Hihi *giggle* I jus switched over to Opera from Epiphany, for several reasons: even though Opera uses Qt it loads up just as fast as Epiphany, it's a whole lot smoother, it has got several features I simply LOVE (speed dial!), and it just seems to consume less resources, both RAM and CPU...Firefox doesn't differ that much from Epiphany since they both use the same engine. The only wish I have is that Opera would blend more seamlessly in my existing GNOME environment. And well, I have a gripe against any apps using BOTH menubar and toolbar since they duplicate same functionality. But well, considering how much features Opera boasts it's kind of understandable. I would appreciate anyway that apps would start choosing EITHER a menubar OR a toolbar, not both.

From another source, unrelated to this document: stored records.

Calculated properties

Compound; Symmetry; Case; Method; Remark; Result; experiment
AgCuSb; F-43m, #216; (001)-plane biaxial strain: -3%; PET-OMAD-S (machine-learned potential); -; volume per atom 18.6 Å³ per atom; -
Pb3CdSSe3; Cm; -; DFT (PBEsol); doubtful; CBM effective mass 0.19 mₑ; -
CdHg2S3; Cc, #9; -; HSE06 hybrid DFT; -; volume per atom 25.8 Å³ per atom; -
LaTa2Ru3; P4/mmm, #123; -; PET-OMAD-S (machine-learned potential); -; "stiffness matrix element C44 31.39 GPa; Hill-averaged Poisson ratio 0.342; v_L (polycrystal) 4.431 km/s; v_t (polycrystal) 2.173 km/s; Debye temperature derived from elastic moduli 279.8 K"; -
PbSn4Se5; R-3m, #166; -; DFT (PBEsol); -; B_0 55 GPa; -
Sc2S2Te; Immm, #71; -; HSE06 hybrid DFT; -; theoretical E_gap 1.62 eV; -
Ti2IrAl5; C222, #21; -; PET-OMat-S (machine-learned potential); -; E_f -0.48 eV per atom; -
Ba2AuP; Fm-3m, #225; -; WC; -; CBM effective mass 0.14 mₑ; -
LiScSn2O6; R3, #146; uniaxial [0001] strain of +2.4%, laterally clamped; r2SCAN meta-GGA; without LO-TO splitting; maximum zone-center phonon frequency (no LO-TO splitting) 682 cm⁻¹; -
Ti4Pt3NiGe4; R3m; -; r²SCAN+rVV10; -; volume per atom 16.7 Å³ per atom; -
Cd3Zn4Te7; R3m, #160; -; SevenNet-l3i5 (machine-learned potential); -; "shear modulus (VRH average) 15.52 GPa; Young's modulus (Voigt–Reuss–Hill average) 41.05 GPa; stiffness matrix element C11 62.95 GPa; stiffness matrix element C12 27.73 GPa; stiffness matrix element C13 23.53 GPa; stiffness matrix element C33 71.97 GPa"; -
CuSc2AsS2; I-4m2, #119; -; PET-OMAD-S (machine-learned potential); -; "stiffness matrix element C44 4.54 GPa; Hill-averaged Poisson ratio 0.442; v_L (polycrystal) 4.750 km/s; v_t (polycrystal) 1.530 km/s; Debye temperature derived from elastic moduli 183.9 K"; -
Co3NiCu8; P-3m1, #164; -; DFT-LDA; -; net spin moment 0.40 μ_B/atom; -
orthorhombic nickel germanide; Pnma, #62; -; r2SCAN meta-GGA; -; "cell parameter a 5.283 Å; cell length b 3.465 Å; lattice parameter c 5.810 Å; density ρ 8.201 g/cm^3; average nearest-neighbor distance 2.324 Å; minimum first-shell distance around Ni 2.324 Å"; a = 5.4, b = 3.45, c = 5.85 Å (powder, X-ray diffraction, on the paper's own axes)
Ga4GeSb2Te; I-42m, #121; -; DFT (PBEsol); -; "shear modulus (VRH average) 30.41 GPa; Young's modulus (Voigt–Reuss–Hill average) 76.15 GPa; stiffness matrix element C11 79.31 GPa; stiffness matrix element C12 37.38 GPa; stiffness matrix element C13 36.73 GPa; stiffness matrix element C33 80.58 GPa"; -
RbVOBrCl3; P1, #1; -; HSE06 hybrid DFT; -; E_f -1.66 eV per atom; -
MgZnS2; P3m1, #156; -; r2SCAN meta-GGA; -; "lowest ω_opt(Γ) (< 0 if imaginary) 79.55 cm⁻¹; average κ_L at 300 K 17.38 W/(m·K); lattice thermal conductivity perpendicular to the c axis at 300 K 18.54 W/(m·K); c-axis lattice thermal conductivity at 300 K 15.07 W/(m·K); Tr(κ_L)/3 at 300 K with zero isotopic mass variance 18.16 W/(m·K)"; -
TiMoGe; I4/mmm; -; HSE12+SOC; -; theoretical E_gap 0.00 eV; -
Pb2ZnI6; P-31m, #162; -; rev-vdW-DF2; -; "hole effective mass (harmonic mean over directions) 0.646 mₑ; shear modulus (VRH average) 6.03 GPa; Young's modulus (Voigt–Reuss–Hill average) 15.75 GPa; stiffness matrix element C11 30.34 GPa; stiffness matrix element C12 11.26 GPa"; -
ScCuTe2; R3m; -; MACE-MPA-0 (machine-learned potential); -; "stiffness matrix element C44 16.95 GPa; Hill-averaged Poisson ratio 0.315; v_L (polycrystal) 3.830 km/s; v_t (polycrystal) 1.991 km/s; Debye temperature derived from elastic moduli 221.4 K"; -
Ta2AgBr12; P-1, #2; -; rVV10; -; E_f -1.07 eV per atom; -
LaInO3; Imma; -; r2SCAN meta-GGA; -; volume per atom 14.2 Å³ per atom; LaInO3 (Pnma): volume = 13.97 Å³/atom (295 K, diffraction)
Mg2HfZrCu4; P4/mmm, #123; -; r2SCAN meta-GGA; -; E_f -0.16 eV per atom; -
Sn2Se3Te; P-6m2, #187; -; rVV10; without LO-TO splitting; maximum zone-center phonon frequency (no LO-TO splitting) 170 cm⁻¹; -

MgPSe3, Te substituting for Se in a sheet, 1 in 24 | r2SCAN meta-GGA | CBM depth below vacuum 3.79 eV
monoclinic ClCs2HO in No. 11 | HSE06 hybrid DFT | heat of formation -1.62 eV atom⁻¹
Hf4Mn2Fe3Co3 in P-1 | MACE-MPA-0 (machine-learned potential) | bulk modulus B 162 GPa
GaAl5N5P in Cm, neutral N vacancy (site 4 of 5), 36-atom cell, from the pure elements | r2SCAN meta-GGA | formation energy E_f 6.05 eV
hexagonal Br3FrMn(10-10) slab in No. 194, thickness t = 6.6 Å | HSE06 hybrid DFT (remark: not the ground state) | computed electronic band gap 4.10 eV
orthorhombic Sb4SeTe5 in No. 44 | AM05 | computed electronic band gap 0.00 eV
orthorhombic CoGeZr(010) slab in No. 62, thickness t = 9.7 Å | HSE06 hybrid DFT | density of electronic states g(E) within roughly 0.2 eV on either side of the Fermi level 0.436 states/eV per atom
tetragonal Al4Ni2PtRu in No. 123, Ag_Pt, 1/4 substitution | r2SCAN meta-GGA | ΔE_sub 2.56 eV
tetragonal Ru2SiW(110) slab in No. 123, thickness t = 8.1 Å | r²SCAN+SOC | surface energy σ 2.68 J m-2
TiAlN2 in R-3m, (11-20) surface, 5.8 Å film | MEAM (force field) | surface energy σ 2.58 J m-2
orthorhombic MgSeTe3Zn3 in No. 25, Zn_Mg[0], 32 atoms per supercell, pure elements as reference | DFT (PBEsol) | formation energy E_f 0.99 eV
tetragonal Pb2Pu in No. 141, Pb_i[0], supercell of 24 atoms | DFT (PBEsol) | density of electronic states g(E) within roughly 0.4 eV on either side of the Fermi level 2.423 states/eV per atom | spin polarisation near the Fermi level 75.95 % | net magnetic moment of the simulation cell (spin only) 44.57 μB | maximum atom-resolved spin moment 5.194 μB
Compound & Symmetry & System & Functional & Result \\
\hline
rhombohedral AlSi & R-3m & - & r2SCAN & average volume per atom 21.2 Å^3/atom \\
orthorhombic YHfSnN3 & Pnma & - & r2SCAN+rVV10 & theoretical energy band gap 1.19 eV \\
monoclinic AlV2O4 & C2/m & - & r2SCAN+U & G 92 GPa; modulus of elasticity 241 GPa \\
Mg3Ta2N4 & P21/m & no spin & r2SCAN & formation energy per atom -1.17 eV per atom \\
Computed values

Crystal; Functional; Remark; log₁₀ of the forward rate constant kf (s⁻¹) at 200 °C; log₁₀ of the forward rate constant kf (s⁻¹) at 300 °C; log₁₀ of the forward rate constant kf (s⁻¹) at 400 °C; log10 kb (s⁻¹ per site, unit coverages) at 300 °C; log10 γ at 300 °C, γ = reaction probability per gas-surface collision
elementary step HCOOH* + * → HCO* + OH* on Ru(10-15); harmonic transition-state theory on RPBE//rev-vdW-DF2; -; 9.1; 9.9; 10.4; 2.5; -3.0
SiH2F2* dissociation to SiH2F* + F* at the (110) surface of molybdenum; harmonic transition-state theory on optB88-vdW//rev-vdW-DF2; "the same calculation in rev-vdW-DF2 missed its lab check on barriers; it probably has a faster way to split"; 7.5; 8.4; 9.1; 7.5; 0.0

| Compound | Space group | System | Theory | Remark | Specific surface energy [J m⁻²] |
|---|---|---|---|---|---|
| Sc₅SeS₅ | P1̄ | (010) surface plane, 5.5 Å thick film | HSE12s | doubtful: it includes the strain energy of another functional's geometry | 1.6 |
| BaLaAu₄ | P6/mmm | (112̄0) surface plane, 9.5 Å thick film | r²SCAN | - | 0.9 |
| double perovskite Cs₂AgAuCl₆ | I4/mmm | (100) surface plane, 14.4 Å thick film | MACE-MPA-0 (machine-learned potential) | - | 0.1 |
| TiNb2Mo3 | P4/mmm | (110) surface, 6.7 Å film | r²SCAN | - | 2.6 |
| Pb3CdTe4 | R-3m | (11-20) surface, 6.7 Å film | GGA-PBEsol | - | 0.4 |
| GaBNP | P3m1 | (112̄0) surface plane, 9.5 Å thick film | MS0 | doubtful: it includes the strain energy of another functional's geometry | 1.0 |
| rhombohedral BaBiO3 | R-3 | (10-10) surface, 5.3 Å film | GGA-PBEsol | - | 0.8 |
| Nb₅Al | Cmmm | (010) surface plane, 20.4 Å thick film | HSE | doubtful: it includes the strain energy of another functional's geometry | 2.6 |
| MgGaAs | C2 | (001) surface plane, 7.5 Å thick film | HSE | doubtful: it includes the strain energy of another functional's geometry | 0.3 |
| Mg₃IrGa₃Ge₂ | P6̄2m | (101̄0) surface plane, 11.8 Å thick film | r²SCAN | - | 0.8 |
| Zr₆VGa₂ | P6̄2m | (101̄0) surface plane, 19.6 Å thick film | MACE-MPA-0 (machine-learned potential) | - | 1.5 |
| WRhPt | I4mm | (100) surface plane, 5.5 Å thick film | MS-PBEl | doubtful: it includes the strain energy of another functional's geometry | 2.8 |
| KAuO₂ | Cmcm | (100) surface plane, 10.8 Å thick film | PET-OMat-S (machine-learned potential) | - | 0.2 |
| CuNiSbS3 | P212121 | (010) surface, 7.4 Å film | HSE | - | 0.6 |
| YNi₂Al₂ | I4/mmm | (100) surface plane, 7.9 Å thick film | HSE12s+SOC | doubtful: it includes the strain energy of another functional's geometry | 1.6 |
| UReB₄ | Cmmm | (010) surface plane, 9.3 Å thick film | GGA-PBEsol | - | 3.0 |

Calculated properties

RPBE gives C15 Zn₂Hf a Poisson's ratio (Voigt–Reuss–Hill average) of 0.250, a longitudinal acoustic velocity (polycrystalline average) of 4.300 km s⁻¹, a polycrystalline transverse sound velocity of 2.482 km s⁻¹ and a Debye temperature from elastic constants of 319.6 K. Experimentally, Zn2Hf (Fd-3m) has a Debye temperature of 289 K (cubic Laves phase, MgCu2 type, polycrystal, calorimetric, at 0 K, zero field).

DFT results

Q: What does PBE give for Mn₂AuZn in P4/mmm, tetragonal (+1.5% strain applied along the [110] axis) (remark: not the ground state)?
A: The density of electronic states g(E) within roughly 0.2 eV on either side of the Fermi level is 0.632 states/eV per atom, the avg. Fermi velocity v_F is 4.338 10⁵ m/s, the spin polarisation near the Fermi level is -45.21 %, the maximum site-projected spin moment is 3.672 μ_B, the E_strain is 1.171 meV/atom and the uniaxial stress (+ tensile, − compressive) is 1.335 GPa.

Task: estimate the PBE result for LaGaSc₂O₆ in R3, rhombohedral (in the LaGaAl₂O₆ lattice).
Answer: mean nearest-neighbour (NN) spacing 1.976 Å and avg. NN distance at the Sc site (6 neighbors) 2.056 Å

Q: What does rev-vdW-DF2 give for InBNP in P3m1, trigonal?
A: The ρ is 4.764 g/cc, the mean nearest-neighbour (NN) spacing is 2.123 Å, the lattice parameter a is 2.692 Å, the lattice parameter c is 9.474 Å and the avg. NN distance at the In site (9 neighbors) is 2.799 Å.

Task: estimate the r²SCAN+rVV10 result for Sc2InAl2N5 in Immm (-1.5% uniaxial strain along [100]).
Answer: theoretical E_g (direct) 1.882 eV

Task: estimate the PBE result for RbInS₂ in I4̄2d, tetragonal (at 4.5 GPa).
Answer: CBM effective mass 0.31 m_e

Q: What does HSE06 give for Hf₂ZrSnO₈ in Pm, monoclinic?
A: The theoretical E_g (direct) is 4.676 eV.

Q: What does PBEsol give for ordered TaAs₁.₅P₀.₅ in Cm, monoclinic (under uniaxial strain of +2% in the [001] direction, other dimensions fixed)?
A: The theoretical electronic band gap is 0.00 eV.

Q: What does rSCAN give for a 2D sheet of cobalt bromide?
A: The electron affinity is 5.23 eV.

Calculated properties

At the DD-PBE0 on HSE06 geometries level, a Ti interstitial (Ti_{i}) in 4H-SiC (4H polytype, charge 0, spin 1, about Cs symmetry, nucleus: Si with 4 C at 1.79 to 1.99 Å and 1 Ti at 2.22 Å, 2.22 Å from the atom with the most spin, mean of 2 alike) (remark: the ground state is unsure) shows an atomic spin population (Voronoi partitioning) of 0.059 electrons.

Computed values

When Li3Al3Te2O12 (space group R3) is calculated with r2SCAN, the atomic volume is 9.4 Å^3/atom.
When Br4InLi2Rb (space group Amm2, No. 38) is calculated with r2SCAN+rVV10, the atomic volume is 29.7 Å^3/atom.
We ran r2SCANh on CdZnS2 (space group I-42d) and found that its atomic volume is 22.2 Å^3/atom.
When ISSm (space group R-3m, No. 166) is calculated with PBE, the atomic volume is 36.2 Å^3/atom. In the lab, ISSm (R-3m) shows a volume of 32.42 Å³/atom (diffraction).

DFT results

Within DD-RSH-CAM, ThSnTe$_{3}$ (space group P2$_{1}$/m) is found to have a calculated smallest direct gap of 0.958 eV.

I don't really understand this gripe. Toolbars and menubars are designed for different purposes, and as such don't really duplicate the same functionality.
A menubar stores virtually every option in the application, categorised in a (hopefully) logical way to help the new user discover all those features. In most complex modern applications there can be dozens (or even hundreds) of menu options, far too many for a clutter free toolbar.
With the menu storing all those rarely used options, the toolbar can simply hold a handful of the most commonly used options. Options that you access so regularly that the extra time taken to open a menu would become significant.
Without a toolbar you'd lose that quick access, making the application slower to use. Without a menubar you'd have to clutter the toolbar with many rarely used options, again making it slower to access them.
To me it makes perfect sense to have both a menubar and a toolbar in the default GUI configuration. Of course if you don't want one or the other (or either of them) then they can quickly be turned off. There are plenty of people who just browse with mouse gestures and contextual menus, especially people who like to browse full screen.
I kind of think that a simple "Advanced options" button would be a lot more funtional than including both. For example, "Reload" button DOES indeedn duplicate funcionality. Why not make the user select the most commonly used buttons on the first run and then make the less used ones useable under an another button? Yes, I might be one of the few, but I personally hate apps that duplicate functionality by including both menubar and toolbar. It's a waste of space and time. Toolbar is a better choice in the sense that brains remember figures and images better than meanings of a series of figures (a series of characters, for example).
And yes, I still wish Epiphany would improve even just a LITTLE BIT, but there doesn't seem to be happenin anything at all!
How would such an option work?
If it displayed the 'advanced options' as a list then it's essentially just a menubar in a different form.
If it added a load of extra buttons to the existing toolbar, or added a massive new toolbar with those buttons, then (compared with pulling down a menu) it's adding extra steps every time you need to access one of those options.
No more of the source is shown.